The JSR 133 effort made some assumptions would could easily
be justified for Java, but I think are harder to justify for
C++ .  In particular:

(1) We could not just leave the semantics of programs with races
undefined, for security and type-safety reasons.  

(2) We essentially assumed it was obvious which language
constructs required memory reads and writes.  The JSR133
effort concentrated almost exclusively on defining which writes
could be seen by a read.

(3) Pointer and int operations were always atomic.

(4) We decided that the visibility of a write to a later read
was ensured only by synchronization operations on the SAME
synchronization object (e.g. lock) by both threads.  The thread
performing the write has to release a lock, and the reader has
to later acquire the SAME lock to ensure visibility.  In Java
this is essential to make it possible to eliminate useless
synchronization, a problem that seems to have arisen from a
combination of security considerations and possibly a language
design flaw.

(5) We had to add restrictions to enforce causality.  These
are probably the most complex and technically interesting piece
of the Java model.

I think that in all cases, we have choices for C++:

(1) I suspect that we could leave the semantics of programs that
have races under a sequentially consistent interpretation undefined,
provided our definition of "race" is such that the calls into
the atomic operations library don't count, or are viewed as
synchronization operations.  This would force anything like
the Eratosthenes Sieve example in my paper to call the atomic
operations library to be correct.  That might not be a bas thing,
for readability reasons.  (This route is not compatible with
Java-like security guarantees.  And Herb Sutter seemed to be
interested in moving in that direction.)

(2) The more I think about this one, the more it worries me.
I think we want to outlaw overwriting adjacent fields, except
in the bit-field case.  And I think that has minimal impact
on performance.  But consider (ri are locals/registers whose
address is not taken, x is global and possibly shared):

r1 = x;
for ( ... = r1; ...; ... ) {... } // Messy computation; touches no globals.
					    // No further references to r1.
... r1 ...

Let's say the compiler runs out of registers compiling the loop,
and wants to spill r1, can it reload r1 from x, or does it need
a separate spill location?  My guess is that most current C++ compilers
would reload from x if they could determine that to be safe for
sequential code.  Changing this probably would affect performance.
Thus it's not at all clear to me that we want to prohibit a read
from being repeated.

If x is actually a shared global, I think you do not want to allow
the compiler to reload from x.  But there is an argument that in that
case either x should be volatile, or the reference to x should use
the atomic operations library.

(3) If we allow races, we need to say something about atomicity here.
This may get us into trouble on some low end hardware?
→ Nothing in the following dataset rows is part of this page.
## SiO₂/HfO₂ (amorphous, oxide dipole layer with Lu/U = 50/50)
ML-DFT (r2SCAN) results
remark: a learned potential made the glass; this method failed a lab check; the HfO2 is largely crystalline
threshold voltage shift ΔVth: -0.10 V

## SiO₂/HfO₂ (amorphous, oxide dipole layer with Dy/Bi = 75/25)
ML-DFT (r2SCAN) results
remark: a learned potential made the glass; this method failed a lab check; the HfO2 is largely crystalline
threshold voltage shift ΔVth: -0.52 V

## SiO₂/HfO₂ (amorphous, oxide dipole layer with Nb/Y = 50/50)
ML-DFT (r2SCAN) results
remark: a learned potential made the glass; this method failed a lab check; the HfO2 is largely crystalline
threshold voltage shift ΔVth: -0.20 V

## SiO₂/HfO₂ (amorphous, oxide dipole layer with Sc/Al = 75/25)
ML-DFT (r2SCAN) results
remark: a learned potential made the glass; this method failed a lab check; the HfO2 is largely crystalline
threshold voltage shift ΔVth: -0.07 V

Estimates, from a fitted model

# ML-estimated lattice parameter a [nm]
GaCo₃Se (#221) 0.3840
Na3H24RuO12Cl6 (R-3c) 0.950
Li₂Te₄GeCd (#121) 0.646
LaRu₃ (#221) 0.4662
Pr₂Si₂.₅AlO₃.₅N₃ (#113) 0.846
EuCa₂As₂ (#164) 0.4738
Ba₅Li₂W₃S₁₅ (#186) 0.852
EuGa₃(BS₃)₄ (#155) 1.178
Eu2Co10.8Ni1.2As7 (P63/m) 0.777
K₀.₀₆Ti₀.₉₄Fe₀.₆₆₅Co₀.₅Sb (#216) 0.670
InOI (#129) 0.4046
SrNi₂Sb₂ (#139) 0.4418
Cd₀.₁₄Mg₀.₈₆CO₃ (#167) 0.5006
Li0.95Na0.05GdI4 (I41/a) 0.781
Mn₈V₁₂Si₂₁Pb₇ (#225) 0.770
Ca2H3I (P-3m1) 0.4029
Rb₂Co₃C₁₂O₁₈ (#191) 0.819
NaSr₂ (#191) 0.812
YbGa₅ (#191) 0.5177
Li2Sm2Sn3O10 (I4/mmm) 0.4708
Gd₂Al₄NiSn₂ (#139) 0.4437
Mg0.21Zn0.79O (P63mc) 0.3277
Lu₃Sc₂B₃O₁₂ (#230) 1.083
Cd₂OsS₆ (#225) 0.745
Ba₂Fe₂S₂OCl₂ (#139) 0.4626
Na₂K₂TeO₅ (#136) 0.718
Cs2Te0.02Sn0.98Cl6 (Fm-3m) 1.074
HoSeF (#129) 0.4037
K0.2Li1.8Eu1.86Nb3O10 (I4/mmm) 0.4047
Nb₄Fe₄Ge₇ (#139) 0.6144
Si₃N₃.₂As₀.₈ (#176) 0.773
Li0.8Pb1.2NiO4 (I4/mmm) 0.5221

(4) We could conceivably say (using the Java terminology) that there
is a happens-before edge from any release action to any later acquire
action.  I'm not sure that this would be either useful or harder to
implement on current hardware.  A convincing argument either way would
be nice, but this may not matter much.

(5) I think we can omit the causality constraints unless we want to
address type-safety issues.

Any comments?  Arguments that these are the wrong issues?

Hans